"I ain't even said anything to the public about how I feel about it."
November 21, 2024 11:54am
The epic rap battle between Kendrick Lamar and Drake has proved to be the defining musical moment of 2024. Yet, one detail regarding the origin of the two hitmakers’ war of words continues to rub fellow rap star Future the wrong way, which the Atlanta native expressed in a recent interview with GQ.
In the magazine’s cover story on himself and longtime collaborator Metro Boomin, Future highlighted the overlooked fact that Kendrick Lamar excluded him from the mythical “Big 3” triumvirate the Compton rapper shunned on their chart-topping single, “Like That.”
According to Future, the inference was that he isn’t considered in the same class as Lamar, Drake, and Cole, the third artist oft-included in the “Big 3” grouping.
“I’m supposed to be the one who gets mad; I’m still confused about that. Nobody cares about what I think,” Future jokingly said in the feature story.
From Future’s vantage point, he should’ve been more upset than both Drake and J. Cole, being that the exclusion was even more egregious being that it occurred on his own song.
“That’s what was so f**ked up about the sh*t,” he lamented. “To the point where I’m so player that I ain’t even said anything to the public about how I feel about it. Like, why is everybody mad when he was talking about me on my song? So y’all just forgot about me, I ain’t part of this Big Three, I’m nobody on my song, man.”
The 41-year-old continued, “If I didn’t get mad, nobody should have gotten mad! If I would have been really mad about it and I made something out of it, then someone else could be like, Oh, I can make something else about it.”

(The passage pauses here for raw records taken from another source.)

DFT results

DFT (PBE) predicts that trigonal Zn3HgS4 (P3m1) (-0.75% biaxial strain in the (0001) plane) has an electron effective mass of 0.13 m₀. DFT (PBE) gives tetragonal HfZrBa2O6 (P4/mmm) an electron effective mass of 0.48 m₀. Experimentally, TiO2 (anatase, I41/amd) has an electron mass of 1 m_e (smallest effective mass, slightly oxygen-deficient). DFT (PBE) predicts that rutile TiO2 (P42/mnm) (remark: doubtful) has an electron effective mass of 0.86 m₀. r2SCAN+SOC predicts that Hf3ZrO8 (I-42m) (on the lattice of Hf3TiO8) has an electron effective mass of 0.94 m₀. revPBE gives orthorhombic TiSiO4 (Cmmm) an electron effective mass of 0.85 m₀. DFT (PBEsol) predicts that InScZnO4 (R3m) has an electron effective mass of 0.26 m₀. DFT (PBEsol) predicts that hexagonal AlNaSiO4 (P63) has an electron effective mass of 0.50 m₀. rVV10 predicts that orthorhombic AlGaB2N4 (Pmm2) has an electron effective mass of 0.49 m₀. DFT (PBEsol) gives trigonal Ga2InN3 (P3m1) (+1.2% uniaxial strain along [1-100]) an electron effective mass of 0.07 m₀. DFT (PBEsol) predicts that 4H-MnBaO3 (+3% biaxial strain in the (11-20) plane) (remark: not the ground state) has an electron effective mass of 0.71 m₀. DFT-LDA gives tetragonal HfAl2SrO6 (P4/mmm) an electron effective mass of 0.55 m₀. When Ga2Te3 (α, cubic, F-43m) is measured, the electron mass is 0.39 m_e. GLLB-SC gives monoclinic Ga2Te3 (Cc) (remark: doubtful) an electron effective mass of 0.31 m₀. rev-vdW-DF2 gives tetragonal HfO2 (+1.5% biaxial strain in the (001) plane) an electron effective mass of 0.76 m₀. DFT-LDA gives trigonal ScGe2SbSe5 (P3m1) (-2.25% biaxial strain in the (0001) plane, other dimensions held) (remark: doubtful: the gap is so narrow that the bands may be inverted) an electron effective mass of 0.55 m₀. DFT (PBEsol) gives Y2O2Se (P-3m1) (+1% uniaxial strain along [0001]) an electron effective mass of 0.61 m₀. rSCAN gives a nanosheet of ZrSSe (+2% biaxial strain in its plane) an electron effective mass of 0.56 m₀. DFT (PBEsol) gives orthorhombic ScLiSe2 (Imma) an electron effective mass of 0.39 m₀. RPBE predicts that CdZn3O4 (Cm) (+2% uniaxial strain along [100]) has an electron effective mass of 0.09 m₀. DFT (PBEsol) gives trigonal AlYIn2N4 (P3m1) an electron effective mass of 0.14 m₀. DFT (PBE) gives YAlO3 (Imma) (+1.5% uniaxial strain along [001]) an electron effective mass of 0.81 m₀. When SiO2 (amorphous) is measured, the electron mass is 0.5 m_e (film, tunnelling effective mass, thermally grown thin oxide, Fowler-Nordheim tunnelling). DFT (PBE) gives orthorhombic tridymite (SiO2) (C2221) (+1% uniaxial strain along [100]) an electron effective mass of 0.56 m₀. GLLB-SC gives trigonal ScGe2SbS5 (P3m1) an electron effective mass of 0.75 m₀. When ZnS (phase not stated) is measured, the electron mass is 0.28 m_e (at Γ). DFT (PBE) gives 8H-ZnS (P63mc) an electron effective mass of 0.17 m₀. DFT (PBEsol) gives orthorhombic Al2Ga4P5As (Pmm2) (-1.5% uniaxial strain along [010]) an electron effective mass of 0.37 m₀.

Calculated properties

optB88-vdW gives NiCu [No. 221] (on the lattice of IrCu) a magnetic moment of 0.1 μB/atom.
r2SCAN predicts that TiCu3Al8 [No. 21] (at 3 GPa) has a lattice parameter along the a axis of 4.964 Å, a unit-cell edge length b of 8.841 Å, a c of 8.223 Å, a ρ of 4.181 g/cm3, a mean nearest-neighbour distance of 2.524 Å and a minimum first-shell distance around Ti of 2.482 Å.
r2SCAN predicts that Cr5Co [No. 65] (remark: doubtful) has a D(E) averaged from about 0.2 eV below to about 0.2 eV above E_F of 0.523 states/eV per atom, a spin polarization near E_F of 66.07 % and a maximum local spin moment of 2.074 Bohr magnetons.
PBEsol gives YLuAl2O6 [No. 164] (+1% uniaxial strain along [1-100]) an electron effective mass of 0.38 mₑ.
HSE06 gives AgCuHgGeSe4 [Ama2] (+1.2% uniaxial strain along [100]) a D(E) averaged from about 0.4 eV below to about 0.4 eV above E_F of 0.281 states/eV per atom.
PBEsol predicts that CdZn6Te7 [No. 160] has a ΔE_f of -0.4 eV per atom.
PBEsol predicts that Fe4CoSi2 [R-3m] has an atomic volume of 11 A^3/atom.
r2SCAN gives Mn5Sn6 [No. 71] (remark: not the ground state; doubtful: it relaxed to a cell whose proportions differ from the given one's by over 8%) a ΔE_f of 0.1 eV per atom.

Kendrick Lamar’s appearance on “Like That” served as the first gauntlet thrown in the battle between himself and Drake, with the GRAMMY Award-winning artist denouncing all competitors with the line, “Motherf**k the big three, ni**a, it’s just big me.”
The barb would elicit responses from both Drake and J. Cole, with J. Cole bowing out early, leaving the rhyme war focused squarely on Drake and Kendrick Lamar.
Yet, it appears that the hit single’s collateral damage on Kendrick’s contemporaries has yet to be truly quantified.